Editing Estimation theory (section)

== Basics ==
For a given model, several statistical "ingredients" are needed so the estimator can be implemented. The first is a [[statistical sample]] – a set of data points taken from a [[random vector]] (RV) of size ''N''. Put into a [[vector (geometric)|vector]],
<math display="block">\mathbf{x} = \begin{bmatrix} x[0] \\ x[1] \\ \vdots \\ x[N-1] \end{bmatrix}.</math>
Secondly, there are ''M'' parameters
<math display="block">\boldsymbol{\theta} = \begin{bmatrix} \theta_1 \\ \theta_2 \\ \vdots \\ \theta_M \end{bmatrix},</math>
whose values are to be estimated. Third, the continuous [[probability density function]] (pdf) or its discrete counterpart, the [[probability mass function]] (pmf), of the underlying distribution that generated the data must be stated conditional on the values of the parameters:
<math display="block">p(\mathbf{x} | \boldsymbol{\theta}).\,</math>
It is also possible for the parameters themselves to have a probability distribution (e.g., [[Bayesian statistics]]). It is then necessary to define the [[Bayesian probability]]
<math display="block">\pi( \boldsymbol{\theta}).\,</math>
After the model is formed, the goal is to estimate the parameters, with the estimates commonly denoted <math>\hat{\boldsymbol{\theta}}</math>, where the "hat" indicates the estimate.

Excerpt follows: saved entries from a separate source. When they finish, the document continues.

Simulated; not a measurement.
{"formula": "LiAlSi", "space_group": "F-43m", "property": "second-order optical susceptibility", "method": {"name": "r²SCAN perturbation theory to third order, for the electrons at low frequency with the ions held", "program": "The DFT code, with our own scripts for the figures over directions", "known_error": "In our tests on CdTe, ZnGeP₂, GaAs and ZnO, whose gaps in r²SCAN are under 1.5 eV, the largest entries were 1.2, 1.2, 1.35 and 3.2 times those measured with infrared light (ZnO's by Zu et al., arXiv:2304.14532), and a smaller entry was far rougher."}, "notes": ["The response has local fields but no excitons, and keeps r²SCAN's own gap, which is about 0.3 eV on its k-mesh, though a mesh can miss the band edges.", "d is half of χ⁽²⁾, in Voigt's notation with x, y and z along a, b and c. Symmetry, and Kleinman's at low frequency, gives the entries that aren't listed, and all change sign in the inverted crystal.", "A powder's d is Kurtz and Perry's root mean square over orientations, which ignores phase matching. The largest d is a size, without its sign.", "Miller's ratio is the powder's d over the cube of the mean linear susceptibility.", "A direction in square brackets is a lattice vector's."], "caution": "The crystal's structure or ground state is in some doubt; see the notes after the results.", "structure": {"cell": {"a": 5.918}, "sites": [["Li", "4a", 0, 0, 0], ["Al", "4b", 0.5, 0.5, 0.5], ["Si", "4c", 0.25, 0.25, 0.25]], "relaxed_in": "r²SCAN", "starting_structure": "a measured one from the Crystallography Open Database"}, "values": {"powder_d_pm_per_V": 53.9, "largest_d_with_pump_and_harmonic_polarised_alike_pm_per_V": 73.7, "light_polarised_for_that_d": "along [111]", "d_pm_per_V": {"d14": -63.8}, "refractive_index": 3.639, "miller_ratio_pm_per_V": 0.029}, "ground_state": {"method": "r²SCAN", "program": "dft", "energy_above_hull_meV_per_atom": 0, "magnetic_order": "none"}, "notes_on_the_results": {"notes": ["The remaining notes are on the crystal's structure and ground state.", "In r²SCAN, a gap as narrow as this crystal's is often half the real one, or less."]}, "run_times": {"this_property": ["r²SCAN DFPT Raman tensors and χ⁽²⁾ with their ground state (3 atoms, 6×6×6 k-mesh, 10×10×10 k-mesh for the density and further k-points of its own for the field's response): 35 s on 16 vCPUs (Intel Xeon)."]}}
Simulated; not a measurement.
{"formula": "YGa2", "space_group": "I4_1/amd", "property": "orbital make-up of the electronic states", "method": {"name": "r²SCAN, with Löwdin's projections of the states", "program": "our DFT code", "known_error": "In our tests on 61 crystals, our DFT code and VASP agreed within 0.05 eV on a centre and 1 point on a share nine times in ten, but another choice of orbitals often changes a share by 10 to 60% of itself, and typically moves a centre by 0.1 eV, or by 0.3 for an early metal's d and 0.7 for a metal's p."}, "notes": ["Our DFT code projects the states on free atoms' orbitals, made orthogonal by Löwdin's method, and our own script averages over energy, so counts and shares are approximate.", "A shell's centre is the mean energy of the middle 80% of its filled states, over all its element's atoms, and its marks are the means around their 10% and 90% points. Its count includes its share of the bonds, so a formally empty shell has one too.", "Energies are from the Fermi level, and states are counted down to −17 eV. A shell may have gaps between its marks, so its centre is a mean and needn't be a level. Weight in a distant band can pull a mark far out, and the centre too.", "Densities of states are of both spins, and are converged to about 5%, except beside narrow peaks and in dips. Those at the Fermi level are averaged over about 0.1 eV, so beside a steep edge they take in its tail.", "The rest of the states lies in shells that aren't named, such as most elements' outer s, or in no orbital, as between the atoms. Most metals' empty p shells aren't projected on, so their neighbours' counts and shares take in part of that weight.", "The d shell of Y is wide enough to take in part of the neighbours' states, so its weight in the filled states and at the Fermi level can be too high."], "caution": "The crystal's structure or ground state is in some doubt; see the notes after the results.", "values": {"filled_shells": {"Y 4d": {"electrons_per_atom": 2.0, "centre_eV": -1.96, "lower_mark_eV": -6.9, "upper_mark_eV": -0.2}, "Ga 4s": {"electrons_per_atom": 0.9, "centre_eV": -7.22, "lower_mark_eV": -9.5, "upper_mark_eV": -3.4}, "Ga 4p": {"electrons_per_atom": 2.4, "centre_eV": -2.83, "lower_mark_eV": -7.4, "upper_mark_eV": -0.7}}, "states_at_the_fermi_level_per_eV_per_atom": 0.43, "mean_states_per_eV_per_atom_in_ranges_from_the_fermi_level": {"−1.5 to 0 eV": 0.55, "−0.3 to 0 eV": 0.47, "0 to 0.3 eV": 0.39, "0 to 1.5 eV": 0.23}, "shares_at_the_fermi_level_percent": {"Y 4d": 59, "Ga 4p": 37, "Ga 4s": 2, "the rest": 2}, "states_at_the_fermi_level_per_eV_per_atom_of_its_element": {"Y 4d": 0.77, "Ga 4s": 0.013, "Ga 4p": 0.24}}, "structure": {"origin_choice": 2, "cell": {"a": 4.147, "c": 14.554}, "sites": [["Y", "4a", 0, 0.75, 0.125], ["Ga", "8e", 0, 0.25, 0.2923]], "relaxed_in": "r²SCAN", "starting_structure": "a calculated one from the Alexandria database"}, "ground_state": {"method": "r²SCAN", "program": "our DFT code", "energy_above_hull_meV_per_atom": 14, "magnetic_order": "none"}, "notes_on_the_results": {"notes": ["Within 1.5 eV of the Fermi level the density of states, per eV and atom and averaged over about 0.1 eV, is highest (0.66) at −0.60 eV. Within 1.5 eV of the Fermi level it is lowest (0.036) at +1.30 eV.", "The remaining notes are on the crystal's structure and ground state.", "The crystal lies 14 meV per atom above another structure of this formula, a measured one (COD 1523117) in space group P6/mmm."]}, "run_times": {"this_property": ["Our DFT code, r²SCAN single point with density of states (6 atoms, 9×9×9 k-mesh, 17×17×17 k-mesh for the density of states): 11 s on 16 vCPUs (AMD EPYC)."]}}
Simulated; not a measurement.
{"formula": "SrCuInP2", "space_group": "C2/m", "property": "electric field gradients and quadrupole couplings", "method": {"name": "r²SCAN", "program": "dft", "known_error": "In our tests on 74 crystals, 83 quadrupole couplings of various elements lay typically 10% from the measured ones, and within 25% four times in five, though small ones can be far off."}, "notes": ["The gradients are for atoms at rest. Vzz is the tensor's principal value of largest size. A coupling is the size of eQVzz/h, for the isotope's tabulated quadrupole moment Q (Stone, IAEA, INDC(NDS)-0833, 2021). A site's number counts its element's sites in the structure's order.", "Spin–orbit coupling is left out, which can move the gradients at and beside In. In our tests it moved some heavy elements' by next to nothing, and Bi's in Bi₂Se₃ by over half."], "caution": "Some of these results are doubtful; see the notes after them.", "values": {"sites": {"Sr": {"Vzz_1e21_V_per_m2": 3.07, "asymmetry": 0.97, "isotope": "87Sr", "quadrupole_coupling_size_MHz": 22.7, "highest_NQR_line_MHz": 3.47}, "Cu": {"Vzz_1e21_V_per_m2": 10.8, "asymmetry": 0.05, "Vzz_axis": "at 87° to its shortest bond (to P)", "isotope": "63Cu", "quadrupole_coupling_size_MHz": 57.2, "highest_NQR_line_MHz": 28.6}, "In": {"Vzz_1e21_V_per_m2": 23.2, "asymmetry": 0.31, "isotope": "115In", "quadrupole_coupling_size_MHz": 432, "highest_NQR_line_MHz": 71.5}, "P1": {"Vzz_1e21_V_per_m2": -3.93, "asymmetry": 0.55}, "P2": {"Vzz_1e21_V_per_m2": 5.39, "asymmetry": 0.11}}}, "structure": {"cell": {"a": 15.069, "b": 4.085, "c": 8.102, "beta": 103.67}, "sites": [["Sr", "4i", 0.2164, 0, 0.2324], ["Cu", "4i", 0.1216, 0, 0.5548], ["In", "4i", 0.4607, 0, 0.2651], ["P", "4i", 0.1346, 0, 0.8498], ["P", "4i", 0.3748, 0, 0.5817]], "relaxed_in": "r²SCAN", "starting_structure": "a calculated one from the Alexandria database"}, "ground_state": {"method": "r²SCAN", "program": "dft", "energy_above_hull_meV_per_atom": 92, "magnetic_order": "none"}, "notes_on_the_results": {"notes": ["By Löwdin's projections, Cu's d orbitals hold 9.75 electrons, and dxy + dx²−y² − (dxz + dyz)/2 − dz² is −0.06, with z along the axis of Vzz. These counts move charge from anions to cations, so they compare only between sites with like neighbours, and to about 0.03 electron. A positive imbalance makes Vzz more positive, but uneven p orbitals, which aren't counted, often outweigh it.", "Where the asymmetry is near 1, Vzz's sign and axis say little.", "The remaining notes are on the crystal's structure and ground state.", "At its size, the gap in r²SCAN is typically 20 to 40% too narrow, by our tests, and can be under half the real one."]}, "run_times": {"this_property": ["r²SCAN single point with electric field gradients (10 atoms, 160 k-points): 19 s on 4 vCPUs (AMD EPYC).", "r²SCAN single point (10 atoms, 160 k-points): 27 s on 4 vCPUs (AMD EPYC).", "Together these used 3.1 vCPU-minutes."]}}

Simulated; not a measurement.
{"formula": "Sn2Ta2O7", "space_group": "Fd-3m", "property": "relaxed structure and ground state", "method": {"name": "revPBE+D3", "program": "dft", "in_general": "The crystal is relaxed with density functional theory in a plane-wave PAW code, using revPBE+D3, with spin. That is revPBE, a GGA functional, with the D3(BJ) correction for dispersion forces. DFT starts from a learned potential's guess (PET-MAD or PET-OMat) where that lies near the starting structure, and from the starting structure too where the guess goes far. A few collinear magnetic orders are tried wherever a moment survives, and the relaxation keeps the starting symmetry unless such an order lowers it. All this is at 0 K, for perfectly ordered crystals, without zero-point energy, spin–orbit coupling or a Hubbard U."}, "values": {"volume_Å3_per_atom": 13.78, "density_g_per_cm3": 7.79, "formation_energy_eV_per_atom": -2.132, "band_gap_eV": 1.49, "least_direct_gap_eV": 1.63, "magnetic_order": "none"}, "structure": {"origin_choice": 2, "cell": {"a": 10.664}, "sites": [["Sn", "16c", 0, 0, 0], ["Ta", "16d", 0.5, 0.5, 0.5], ["O", "8a", 0.125, 0.125, 0.125], ["O", "48f", 0.4371, 0.125, 0.125]], "relaxed_in": "revPBE+D3", "starting_structure": "a calculated one from the Materials Project", "before_relaxation": {"space_group": "Fd-3m", "origin_choice": 2, "cell": {"a": 10.729}, "sites": [["Sn", "16c", 0, 0, 0], ["Ta", "16d", 0.5, 0.5, 0.5], ["O", "8a", 0.125, 0.125, 0.125], ["O", "48f", 0.438, 0.125, 0.125]]}}, "notes_on_the_results": {"notes": ["Relaxed Sn₂Ta₂O₇: space group Fd-3m, 22 atoms in the primitive cell, 13.78 Å³ per atom, 7.79 g/cm³", "Neighbours: Sn has 8 O (2 at 2.31 and 6 at 2.74 Å, the nearest two 180° apart). Ta has 6 O at 2.00 Å [TaO₆ octahedron]. O1 has 4 Sn at 2.31 Å. O2 has 2 Ta at 2.00 Å (141° apart) and 2 Sn at 2.74 Å. The shortest Sn–Sn distance is 3.77 Å, Sn–Ta 3.77 Å and Ta–Ta 3.77 Å.", "Formation energy: −2.132 eV per atom, from white Sn (space group I4_1/amd; revPBE+D3 puts this form 96 meV per atom lower than grey Sn), bcc Ta (space group Im-3m) and O₂ molecules.", "Magnetism: no moments survive from a start with parallel spins.", "Band gap (revPBE+D3): 1.49 eV, indirect, from L to Γ. The least direct gap is 1.63 eV, at L."]}, "run_times": {"this_calculation": ["revPBE+D3 single point, 2 runs (22 atoms): 5 s (5×5×5 k-mesh) and 14 s (3×3×3 k-mesh, spin-polarised) on 4 vCPUs.", "revPBE+D3 relaxation (22 atoms, 3×3×3 k-mesh, 5 steps): 14 s on 4 vCPUs (Intel Xeon).", "revPBE+D3 single point with band energies, 3 runs (22 atoms, 3×3×3 k-mesh): from 4 s (bands at 6 k-points) to 10 s (bands at 21 k-points) on 4 vCPUs, summing to 21 s.", "s-dftd3, D3 dispersion energies at several volumes (22 atoms): 1 s on 4 vCPUs (Intel Xeon).", "Together these used 3.7 vCPU-minutes."]}}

One common estimator is the [[minimum mean squared error]] (MMSE) estimator, which utilizes the error between the estimated parameters and the actual value of the parameters
<math display="block">\mathbf{e} = \hat{\boldsymbol{\theta}} - \boldsymbol{\theta}</math>
as the basis for optimality.  This error term is then squared and the [[expected value]] of this squared value is minimized for the MMSE estimator.